Print the listing once more, exactly as written.

** Provided material follows **

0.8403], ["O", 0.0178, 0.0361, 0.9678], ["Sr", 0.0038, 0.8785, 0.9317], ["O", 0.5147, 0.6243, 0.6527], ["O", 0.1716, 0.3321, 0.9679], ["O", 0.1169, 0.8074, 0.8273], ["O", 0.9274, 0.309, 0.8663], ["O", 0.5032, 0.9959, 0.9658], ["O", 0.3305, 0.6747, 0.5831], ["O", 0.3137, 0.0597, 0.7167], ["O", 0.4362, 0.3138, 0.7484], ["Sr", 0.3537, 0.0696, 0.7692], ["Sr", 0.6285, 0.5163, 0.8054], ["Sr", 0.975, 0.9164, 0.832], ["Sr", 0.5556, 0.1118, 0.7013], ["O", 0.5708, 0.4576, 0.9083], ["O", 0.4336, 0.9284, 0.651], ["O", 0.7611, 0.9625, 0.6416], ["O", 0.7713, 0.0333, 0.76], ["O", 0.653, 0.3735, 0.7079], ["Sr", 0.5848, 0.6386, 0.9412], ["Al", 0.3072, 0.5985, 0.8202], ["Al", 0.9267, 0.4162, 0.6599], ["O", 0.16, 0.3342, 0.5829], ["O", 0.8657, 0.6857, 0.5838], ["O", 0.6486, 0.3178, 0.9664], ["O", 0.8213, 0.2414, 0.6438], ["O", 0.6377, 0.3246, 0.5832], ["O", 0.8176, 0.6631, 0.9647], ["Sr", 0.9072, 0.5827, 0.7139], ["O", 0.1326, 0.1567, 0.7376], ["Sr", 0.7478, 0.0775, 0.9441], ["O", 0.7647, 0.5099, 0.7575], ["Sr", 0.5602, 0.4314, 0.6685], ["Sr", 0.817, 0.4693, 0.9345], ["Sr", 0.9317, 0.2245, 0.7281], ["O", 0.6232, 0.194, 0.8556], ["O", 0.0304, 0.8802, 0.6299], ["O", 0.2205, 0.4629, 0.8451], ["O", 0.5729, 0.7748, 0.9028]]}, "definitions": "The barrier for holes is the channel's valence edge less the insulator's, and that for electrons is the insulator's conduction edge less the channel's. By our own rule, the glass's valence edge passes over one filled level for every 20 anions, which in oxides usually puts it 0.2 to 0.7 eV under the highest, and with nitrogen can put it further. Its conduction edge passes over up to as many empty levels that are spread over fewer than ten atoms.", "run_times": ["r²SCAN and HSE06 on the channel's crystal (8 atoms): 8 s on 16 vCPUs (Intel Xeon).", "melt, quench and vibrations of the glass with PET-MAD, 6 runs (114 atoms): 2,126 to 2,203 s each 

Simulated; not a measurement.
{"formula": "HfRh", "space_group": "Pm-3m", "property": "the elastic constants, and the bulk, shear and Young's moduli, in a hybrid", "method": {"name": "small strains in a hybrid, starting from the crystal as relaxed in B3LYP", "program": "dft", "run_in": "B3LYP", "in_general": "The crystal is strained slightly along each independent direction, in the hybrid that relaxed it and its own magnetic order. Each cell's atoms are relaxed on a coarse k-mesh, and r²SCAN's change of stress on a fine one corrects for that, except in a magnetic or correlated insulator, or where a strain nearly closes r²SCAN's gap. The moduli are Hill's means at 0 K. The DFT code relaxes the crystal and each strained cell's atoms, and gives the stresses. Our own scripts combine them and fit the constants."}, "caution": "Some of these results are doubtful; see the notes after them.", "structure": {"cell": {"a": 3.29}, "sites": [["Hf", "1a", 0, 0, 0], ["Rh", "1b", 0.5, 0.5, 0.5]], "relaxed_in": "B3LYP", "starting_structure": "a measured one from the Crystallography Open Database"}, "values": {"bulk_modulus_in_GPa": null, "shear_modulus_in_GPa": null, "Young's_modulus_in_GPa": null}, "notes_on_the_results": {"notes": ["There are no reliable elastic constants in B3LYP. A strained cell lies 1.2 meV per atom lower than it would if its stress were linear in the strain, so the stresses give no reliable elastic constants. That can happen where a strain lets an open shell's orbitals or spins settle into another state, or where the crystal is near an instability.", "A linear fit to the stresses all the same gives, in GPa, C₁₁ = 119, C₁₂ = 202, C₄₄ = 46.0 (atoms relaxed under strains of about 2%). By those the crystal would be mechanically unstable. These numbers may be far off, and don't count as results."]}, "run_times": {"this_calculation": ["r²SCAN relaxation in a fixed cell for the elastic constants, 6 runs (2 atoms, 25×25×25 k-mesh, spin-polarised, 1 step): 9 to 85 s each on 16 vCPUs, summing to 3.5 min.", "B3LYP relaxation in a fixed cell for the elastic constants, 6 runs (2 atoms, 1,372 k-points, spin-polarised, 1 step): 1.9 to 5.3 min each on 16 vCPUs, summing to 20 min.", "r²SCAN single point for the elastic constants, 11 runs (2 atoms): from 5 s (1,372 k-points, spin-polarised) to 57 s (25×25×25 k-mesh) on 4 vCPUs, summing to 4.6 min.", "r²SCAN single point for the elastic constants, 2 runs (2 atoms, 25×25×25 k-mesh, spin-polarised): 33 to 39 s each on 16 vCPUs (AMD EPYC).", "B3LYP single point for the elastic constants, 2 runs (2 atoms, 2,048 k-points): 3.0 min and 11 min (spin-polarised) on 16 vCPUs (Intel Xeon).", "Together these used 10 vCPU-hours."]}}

** End of Provided material **

Solution for this problem
0.8403], ["O", 0.0178, 0.0361, 0.9678], ["Sr", 0.0038, 0.8785, 0.9317], ["O", 0.5147, 0.6243, 0.6527], ["O", 0.1716, 0.3321, 0.9679], ["O", 0.1169, 0.8074, 0.8273], ["O", 0.9274, 0.309, 0.8663], ["O", 0.5032, 0.9959, 0.9658], ["O", 0.3305, 0.6747, 0.5831], ["O", 0.3137, 0.0597, 0.7167], ["O", 0.4362, 0.3138, 0.7484], ["Sr", 0.3537, 0.0696, 0.7692], ["Sr", 0.6285, 0.5163, 0.8054], ["Sr", 0.975, 0.9164, 0.832], ["Sr", 0.5556, 0.1118, 0.7013], ["O", 0.5708, 0.4576, 0.9083], ["O", 0.4336, 0.9284, 0.651], ["O", 0.7611, 0.9625, 0.6416], ["O", 0.7713, 0.0333, 0.76], ["O", 0.653, 0.3735, 0.7079], ["Sr", 0.5848, 0.6386, 0.9412], ["Al", 0.3072, 0.5985, 0.8202], ["Al", 0.9267, 0.4162, 0.6599], ["O", 0.16, 0.3342, 0.5829], ["O", 0.8657, 0.6857, 0.5838], ["O", 0.6486, 0.3178, 0.9664], ["O", 0.8213, 0.2414, 0.6438], ["O", 0.6377, 0.3246, 0.5832], ["O", 0.8176, 0.6631, 0.9647], ["Sr", 0.9072, 0.5827, 0.7139], ["O", 0.1326, 0.1567, 0.7376], ["Sr", 0.7478, 0.0775, 0.9441], ["O", 0.7647, 0.5099, 0.7575], ["Sr", 0.5602, 0.4314, 0.6685], ["Sr", 0.817, 0.4693, 0.9345], ["Sr", 0.9317, 0.2245, 0.7281], ["O", 0.6232, 0.194, 0.8556], ["O", 0.0304, 0.8802, 0.6299], ["O", 0.2205, 0.4629, 0.8451], ["O", 0.5729, 0.7748, 0.9028]]}, "definitions": "The barrier for holes is the channel's valence edge less the insulator's, and that for electrons is the insulator's conduction edge less the channel's. By our own rule, the glass's valence edge passes over one filled level for every 20 anions, which in oxides usually puts it 0.2 to 0.7 eV under the highest, and with nitrogen can put it further. Its conduction edge passes over up to as many empty levels that are spread over fewer than ten atoms.", "run_times": ["r²SCAN and HSE06 on the channel's crystal (8 atoms): 8 s on 16 vCPUs (Intel Xeon).", "melt, quench and vibrations of the glass with PET-MAD, 6 runs (114 atoms): 2,126 to 2,203 s each 

Simulated; not a measurement.
{"formula": "HfRh", "space_group": "Pm-3m", "property": "the elastic constants, and the bulk, shear and Young's moduli, in a hybrid", "method": {"name": "small strains in a hybrid, starting from the crystal as relaxed in B3LYP", "program": "dft", "run_in": "B3LYP", "in_general": "The crystal is strained slightly along each independent direction, in the hybrid that relaxed it and its own magnetic order. Each cell's atoms are relaxed on a coarse k-mesh, and r²SCAN's change of stress on a fine one corrects for that, except in a magnetic or correlated insulator, or where a strain nearly closes r²SCAN's gap. The moduli are Hill's means at 0 K. The DFT code relaxes the crystal and each strained cell's atoms, and gives the stresses. Our own scripts combine them and fit the constants."}, "caution": "Some of these results are doubtful; see the notes after them.", "structure": {"cell": {"a": 3.29}, "sites": [["Hf", "1a", 0, 0, 0], ["Rh", "1b", 0.5, 0.5, 0.5]], "relaxed_in": "B3LYP", "starting_structure": "a measured one from the Crystallography Open Database"}, "values": {"bulk_modulus_in_GPa": null, "shear_modulus_in_GPa": null, "Young's_modulus_in_GPa": null}, "notes_on_the_results": {"notes": ["There are no reliable elastic constants in B3LYP. A strained cell lies 1.2 meV per atom lower than it would if its stress were linear in the strain, so the stresses give no reliable elastic constants. That can happen where a strain lets an open shell's orbitals or spins settle into another state, or where the crystal is near an instability.", "A linear fit to the stresses all the same gives, in GPa, C₁₁ = 119, C₁₂ = 202, C₄₄ = 46.0 (atoms relaxed under strains of about 2%). By those the crystal would be mechanically unstable. These numbers may be far off, and don't count as results."]}, "run_times": {"this_calculation": ["r²SCAN relaxation in a fixed cell for the elastic constants, 6 runs (2 atoms, 25×25×25 k-mesh, spin-polarised, 1 step): 9 to 85 s each on 16 vCPUs, summing to 3.5 min.", "B3LYP relaxation in a fixed cell for the elastic constants, 6 runs (2 atoms, 1,372 k-points, spin-polarised, 1 step): 1.9 to 5.3 min each on 16 vCPUs, summing to 20 min.", "r²SCAN single point for the elastic constants, 11 runs (2 atoms): from 5 s (1,372 k-points, spin-polarised) to 57 s (25×25×25 k-mesh) on 4 vCPUs, summing to 4.6 min.", "r²SCAN single point for the elastic constants, 2 runs (2 atoms, 25×25×25 k-mesh, spin-polarised): 33 to 39 s each on 16 vCPUs (AMD EPYC).", "B3LYP single point for the elastic constants, 2 runs (2 atoms, 2,048 k-points): 3.0 min and 11 min (spin-polarised) on 16 vCPUs (Intel Xeon).", "Together these used 10 vCPU-hours."]}}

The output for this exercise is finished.